EXERCISE AIM: Using the entries below, output each line exactly from the first through the one that contains "At the r2SCAN+D3(BJ)".

Stored items
Calculated properties

At the r2SCAN+D3(BJ) level, Bi2 Mg1 Te4 in R-3m shows a bulk modulus K of 33 GPa.
At the r2SCAN level, Co1 Ir2 Ni1 Y2 in C2/m shows a mass per unit volume of 11.52 g/cm^3, an average nearest-neighbor distance ⟨d_NN⟩ of 2.690 angstrom, an a-axis length of 8.822 angstrom, a length of lattice vector b of 5.365 angstrom, a c-axis length of 5.045 angstrom and a β angle of the conventional unit cell of 124.9 degrees.
At the r2SCAN level, As6 Bi1 Cs3 Se12 in P-3 shows a mean atomic volume of 34 Å^3/atom.
According to HSE06, Bi1 S3 Y4 in I4/mmm has a DOS within ~0.2 eV of E_F of 0.361 states/eV per atom, a G_Hill of 42.76 GPa, an E_VRH of 109.5 GPa, a second-order elastic constant C11 of 194.4 GPa, a second-order elastic constant C12 of 26.13 GPa and a second-order elastic constant C13 of 23.14 GPa.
| compound | symmetry | system | theory | remark | result | lab value |
|---|---|---|---|---|---|---|
| ordered ZnGeP₀.₅As₁.₅ | Amm2 | - | WC | doubtful: it includes the strain energy of another functional's geometry | total energy with respect to the C2-ordered phase 58.62 meV per atom | - |
| U₃Si (triuranium silicide) | I4/mmm | - | r2SCAN+SOC | - | electronic density of states near the Fermi level (within about 0.2 eV) 1.984 states/eV per atom; ΔE (vs. Pm3̄m phase) -30.61 meV per atom | - |
| cinnabar mercury(II) telluride | - | - | r2SCAN+D3(BJ) | - | mass per unit volume 8.721 g cm⁻³; avg. NN distance r_NN 2.723 Å; a-axis length 4.580 Å; cell length c 10.32 Å; mean bond length between the Te site and its 2 nearest neighbours 2.723 Å | HgTe (cubic, F-43m): density = 8.09 g/cm³ |
| ScTa3O9 | Pnma | - | r2SCAN | - | mass per unit volume 8.383 g cm⁻³; avg. NN distance r_NN 1.979 Å; a-axis length 6.276 Å; b 7.482 Å; cell length c 12.35 Å; mean bond length between the Sc site and its 9 nearest neighbours 2.342 Å | - |
| Ge4 Mo1 Ni2 Zr1 | P4mm | - | PBEsol | - | E_f -0.43 eV/atom | - |
| C1 Cl1 N1 | Pmmn | at 1.5 gigapascals | PET-OMat-S+D3(BJ) (machine-learned potential) | without LO-TO splitting | highest phonon wavenumber at q = 0 (without LO–TO splitting) 2249 cm-1 | C1 Cl1 N1 (Pmmn) at ambient pressure: highest zone-centre phonon = 2210 cm⁻¹ (polycrystal, 78 K, Raman) |
| Hf3NiP | Cmcm | - | PBEsol | - | E_f -0.70 eV/atom | - |
| Fe2 Ti1 Zn1 | P4/mmm | - | r2SCAN | doubtful | mean atomic volume 13.2 Å³/atom | - |
| Te2 Tl1 Tm1 | R3̄m | - | PBEsol | not the ground state | magnetic moment per atom 0.40 μB per atom | - |
| Fe1 Pb4 | P4/mcc | in the unit cell of FeSn₄ | PET-OMat-S (machine-learned potential) | doubtful: it relaxed to a cell whose proportions differ from the given one's by over 8% | G_Hill 26.20 GPa; Hill-averaged Young's modulus 70.65 GPa; elastic constant C11 105.1 GPa; elastic constant C12 52.55 GPa; elastic constant C13 64.14 GPa; elastic constant C33 137.3 GPa | - |
| Ca1 Cs2 O4 Sn1 | P1̄ | ordered, space group P2/m | HSE06 | - | a-axis length 6.038 Å; b 3.445 Å; cell length c 7.048 Å; mass per unit volume 5.798 g cm⁻³; avg. NN distance r_NN 2.371 Å | - |
| WRuIr2O8 | Cmm2 | - | PET-MAD-S 1.6 (machine-learned potential) | - | G_Hill 100.0 GPa; Hill-averaged Young's modulus 263.3 GPa; ν (Hill average) 0.316; longitudinal acoustic velocity (polycrystalline average) 6.043 km/s; isotropic aggregate V_S 3.132 km/s; Θ_D (elastic) 471.9 K | - |
| Sb4 Sc5 Se1 | I4/m | [100] axis strained uniaxially by -0.75% | LDA | - | electronic density of states near the Fermi level (within about 0.2 eV) 0.291 states/eV per atom | - |
| Bi1 O6 Sr2 Ta1 | Fm3̄m | in the unit cell of Ba₂BiTaO₆ | vdW-DF-cx | - | electron effective mass 0.56 m0 | - |
| zircon-type ScVO4 | I41/amd | -3% biaxial strain in the (110) plane | HSE06 | - | mean atomic volume 11.4 Å³/atom | unstrained ScVO4 (I41/amd): volume = 11.72 Å³/atom (diffraction) |
| Ba1 H6 Mg1 Sr1 | P3m1 | - | HSEsol | - | computed energy band gap 3.66 eV | - |
| Ba1 H4 O4 P2 | Ccce | [001] axis strained uniaxially by -1% | evGW0@r2SCAN | - | computed energy band gap 8.03 eV | - |
| wurtz-stannite AgCd₂GaS₄ | - | ε_biax = -1.5% in the (001) plane | DD-RSH-CAM | - | computed energy band gap 2.61 eV | unstrained AgCd2GaS4 (orthorhombic, Pmn21): optical gap = 2.15 eV (300 K) |
| PtGeNiSi3 | Pm | - | r2SCAN | - | mass per unit volume 7.518 g cm⁻³; avg. NN distance r_NN 2.366 Å; a-axis length 4.940 Å; b 3.557 Å; cell length c 10.37 Å; β angle of the conventional unit cell 95.51 ° | - |
| C6 Ge3 Ta2 Ti1 | P3m1 | - | r2SCAN | - | elastic constant C33 348.7 GPa; elastic constant C44 57.26 GPa; ν (Hill average) 0.293; longitudinal acoustic velocity (polycrystalline average) 6.380 km/s; isotropic aggregate V_S 3.451 km/s; Θ_D (elastic) 488.4 K | - |
| C4H4O2 | P21 | at 1.5 GPa | GLLB-SC | - | computed energy band gap 5.67 eV | - |
| C₁₁H₁₂FIN₄O₃ | P1 | - | rVV10 | - | mean atomic volume 9.9 Å³/atom | volume = 10.30 Å³/atom (293 K, diffraction) |
| Pt3Ni3PdSi2 | I-4m2 | at 6 GPa | AM05 | - | mean atomic volume 14.1 Å³/atom | - |
| As1 B1 Ba1 S4 | C2/m | - | HSE06 | - | mass per unit volume 3.205 g cm⁻³; avg. NN distance r_NN 2.096 Å; a-axis length 16.07 Å; b 6.107 Å; cell length c 7.582 Å; β angle of the conventional unit cell 102.0 ° | - |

RESPONSE:
Calculated properties

At the r2SCAN+D3(BJ) level, Bi2 Mg1 Te4 in R-3m shows a bulk modulus K of 33 GPa.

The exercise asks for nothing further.